Taxwise, buying and selling bitcoin is the same as buying and selling stocks: Both assets are generally treated as property, and both are subject to capital gains tax rules.

But what about staking?

That’s the process where clients pledge or lock up their digital assets in exchange for receiving additional coins or tokens. Staking is part of the essential validation process for proof-of-stake blockchains, and some argue that receiving coins via staking is like earning a dividend from a stock — taxable when received. But the IRS hasn’t explicitly said so, leaving advisors in a gray zone.

Until now.

On July 31, the IRS issued Revenue Ruling 2023-14, stating that cash-method taxpayers receiving cryptocurrency as staking rewards for validation activity on proof-of-stake blockchain should recognize the fair market value of the rewards in their gross income (thus, generally subject to ordinary income tax rates) in the tax year they gain control of the reward tokens.

The IRS also says this applies when taxpayers conduct staking activity through a crypto exchange.
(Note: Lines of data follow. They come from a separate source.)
DFT-r2SCAN run on La2RhGe in Amm2, #38 finished: spectral reflectance R(λ) at 450 nm = 47 %, spectral reflectance R(λ) at 550 nm = 52 %, spectral reflectance R(λ) at 633 nm = 53 %, spectral reflectance R(λ) at 650 nm = 53 %
DFT-r2SCAN run on Hf3Pt12Sn in P4/mmm finished: spectral reflectance R(λ) at 450 nm = 59 %, spectral reflectance R(λ) at 550 nm = 56 %, spectral reflectance R(λ) at 633 nm = 60 %, spectral reflectance R(λ) at 650 nm = 60 %
r2SCAN+rVV10 run on Y5Ru2Te2 in Cmce, #64 finished: spectral reflectance R(λ) at 450 nm = 44 %, spectral reflectance R(λ) at 550 nm = 46 %, spectral reflectance R(λ) at 633 nm = 44 %, spectral reflectance R(λ) at 650 nm = 43 %
DFT-r2SCAN run on Ba2MgAu3Ga4 in P-4m2, #115 finished: spectral reflectance R(λ) at 450 nm = 50 %, spectral reflectance R(λ) at 550 nm = 55 %, spectral reflectance R(λ) at 633 nm = 61 %, spectral reflectance R(λ) at 650 nm = 61 %
DFT-r2SCAN run on NiRuCuGe in F-43m, #216 finished: spectral reflectance R(λ) at 450 nm = 43 %, spectral reflectance R(λ) at 550 nm = 48 %, spectral reflectance R(λ) at 633 nm = 52 %, spectral reflectance R(λ) at 650 nm = 54 %
DFT-r2SCAN run on Sr3Mg4Ag4 in Immm, #71 finished: spectral reflectance R(λ) at 450 nm = 66 %, spectral reflectance R(λ) at 550 nm = 68 %, spectral reflectance R(λ) at 633 nm = 76 %, spectral reflectance R(λ) at 650 nm = 77 %
DFT-r2SCAN run on SmNi2As2 in P4/nmm finished: spectral reflectance R(λ) at 450 nm = 48 %, spectral reflectance R(λ) at 550 nm = 50 %, spectral reflectance R(λ) at 633 nm = 48 %, spectral reflectance R(λ) at 650 nm = 48 %
DFT-r2SCAN run on ScHf4Ti in C2, #5 finished: spectral reflectance R(λ) at 450 nm = 55 %, spectral reflectance R(λ) at 550 nm = 58 %, spectral reflectance R(λ) at 633 nm = 53 %, spectral reflectance R(λ) at 650 nm = 53 %
DFT-r2SCAN run on Y2RuGa2 in C2/m, #12 finished: spectral reflectance R(λ) at 450 nm = 44 %, spectral reflectance R(λ) at 550 nm = 51 %, spectral reflectance R(λ) at 633 nm = 52 %, spectral reflectance R(λ) at 650 nm = 54 %
DFT-r2SCAN run on SrCu2Ga3 in P6/mmm, #191 finished: spectral reflectance R(λ) at 450 nm = 58 %, spectral reflectance R(λ) at 550 nm = 58 %, spectral reflectance R(λ) at 633 nm = 67 %, spectral reflectance R(λ) at 650 nm = 69 %
DFT-r2SCAN run on MgNi5Al6 in Cmmm, #65 finished: spectral reflectance R(λ) at 450 nm = 53 %, spectral reflectance R(λ) at 550 nm = 51 %, spectral reflectance R(λ) at 633 nm = 49 %, spectral reflectance R(λ) at 650 nm = 49 %
DFT-r2SCAN run on CaRh4Si2 in P42/mnm, #136 finished: spectral reflectance R(λ) at 450 nm = 61 %, spectral reflectance R(λ) at 550 nm = 58 %, spectral reflectance R(λ) at 633 nm = 56 %, spectral reflectance R(λ) at 650 nm = 56 %
DFT-r2SCAN run on neptunium disilicide (NpSi2) in I41/amd, #141 finished: spectral reflectance R(λ) at 450 nm = 52 %, spectral reflectance R(λ) at 550 nm = 53 %, spectral reflectance R(λ) at 633 nm = 57 %, spectral reflectance R(λ) at 650 nm = 57 %
DFT-r2SCAN run on Y2Rh4Ge3 in Cmce, #64 finished: spectral reflectance R(λ) at 450 nm = 51 %, spectral reflectance R(λ) at 550 nm = 53 %, spectral reflectance R(λ) at 633 nm = 51 %, spectral reflectance R(λ) at 650 nm = 51 %
DFT-r2SCAN run on ScNiIrSn in F-43m, #216 finished: spectral reflectance R(λ) at 450 nm = 45 %, spectral reflectance R(λ) at 550 nm = 40 %, spectral reflectance R(λ) at 633 nm = 43 %, spectral reflectance R(λ) at 650 nm = 44 %
DFT-r2SCAN run on Ta7Nb5 in Cmmm finished: spectral reflectance R(λ) at 450 nm = 48 %, spectral reflectance R(λ) at 550 nm = 43 %, spectral reflectance R(λ) at 633 nm = 49 %, spectral reflectance R(λ) at 650 nm = 54 %
DFT-r2SCAN run on Nb12PdGa3 in Pmmm, #47 finished: spectral reflectance R(λ) at 450 nm = 57 %, spectral reflectance R(λ) at 550 nm = 62 %, spectral reflectance R(λ) at 633 nm = 66 %, spectral reflectance R(λ) at 650 nm = 65 %
DFT-r2SCAN run on Sr2RhPdAl4 in Amm2 finished: spectral reflectance R(λ) at 450 nm = 37 %, spectral reflectance R(λ) at 550 nm = 47 %, spectral reflectance R(λ) at 633 nm = 60 %, spectral reflectance R(λ) at 650 nm = 61 %
DFT-r2SCAN run on Ba2MgAg in Cmcm finished: spectral reflectance R(λ) at 450 nm = 57 %, spectral reflectance R(λ) at 550 nm = 63 %, spectral reflectance R(λ) at 633 nm = 60 %, spectral reflectance R(λ) at 650 nm = 60 %
DFT-r2SCAN run on Y4AuPSe2 in P2/m, #10 finished: spectral reflectance R(λ) at 450 nm = 29 %, spectral reflectance R(λ) at 550 nm = 26 %, spectral reflectance R(λ) at 633 nm = 26 %, spectral reflectance R(λ) at 650 nm = 28 %
DFT-r2SCAN run on Y2Ga3Sn3 in Pmmm finished: spectral reflectance R(λ) at 450 nm = 70 %, spectral reflectance R(λ) at 550 nm = 71 %, spectral reflectance R(λ) at 633 nm = 72 %, spectral reflectance R(λ) at 650 nm = 72 %
DFT-r2SCAN run on Sc2ZrAlN in P4/mmm, #123 finished: spectral reflectance R(λ) at 450 nm = 53 %, spectral reflectance R(λ) at 550 nm = 57 %, spectral reflectance R(λ) at 633 nm = 53 %, spectral reflectance R(λ) at 650 nm = 52 %
DFT-r2SCAN run on Sr2Cu3 in Cmcm, #63 finished: spectral reflectance R(λ) at 450 nm = 48 %, spectral reflectance R(λ) at 550 nm = 57 %, spectral reflectance R(λ) at 633 nm = 57 %, spectral reflectance R(λ) at 650 nm = 57 %
DFT-r2SCAN run on ScMgIn in P-62m finished: spectral reflectance R(λ) at 450 nm = 55 %, spectral reflectance R(λ) at 550 nm = 58 %, spectral reflectance R(λ) at 633 nm = 62 %, spectral reflectance R(λ) at 650 nm = 62 %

Computed values

trigonal Te in P3₁21
functional: PBE+D3
lowest optical phonon at the zone centre (negative if imaginary): 92.69 cm⁻¹

nitratine (NaNO3) in R-3c
functional: DFT (PBEsol)
lowest optical phonon at the zone centre (negative if imaginary): 67.99 cm⁻¹
mean electronic relative permittivity: 2.281
long-wavelength refractive index (mean over directions): 1.510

An important component of the ruling is the concept of “dominion and control.” This occurs when investors gain control over the staking rewards and can exercise their rights to sell, exchange, or dispose of the tokens.

The ruling is not a surprise, as there are similarities to several prior IRS notices and rulings pertaining to crypto.

In Notice 2014-21, the IRS stated that for a taxpayer who successfully mines cryptocurrency, the fair market value of the mined coins or tokens as of the date of receipt is includable in gross income.

In Revenue Ruling 2019-24, the IRS ruled that a taxpayer has gross income as a result of an airdrop following a hard fork if the taxpayer receives units of new cryptocurrency. (However, the IRS clarified that a taxpayer does not have a taxable event until the taxpayer is able to exercise “dominion and control” over the crypto). This latest ruling follows this same reasoning.

While the clarifying guidance is welcome, the ruling doesn’t address the treatment of expenses associated with staking activities, including gas fees, delegator fees and slashing fees.

If you have clients who recognized income attributable to their staking rewards even if they did not have dominion and control, they may have paid taxes prematurely, or in amounts too much or too little, based on this new ruling.

This creates an opportunity for you to ask your clients if they are engaging in staking, and if so, how they are handling taxes.

It’s also important to recognize that this ruling is not necessarily the last word on staking taxation.

Bills in Congress, including the latest version of the Lummis-Gillibrand crypto bill, would have mining and staking rewards untaxed until the coins derived from those activities are disposed. That would render IRS Revenue Ruling 2023-14 moot.

The new ruling gives advisors the opportunity to have meaningful conversations with clients.

If your clients are staking, they need to understand the new tax ruling. And if they own crypto  but aren’t staking, they need to be aware of the income potential that staking offers.

Either way, you have something new to discuss with clients. Smart advisors won’t miss this opportunity.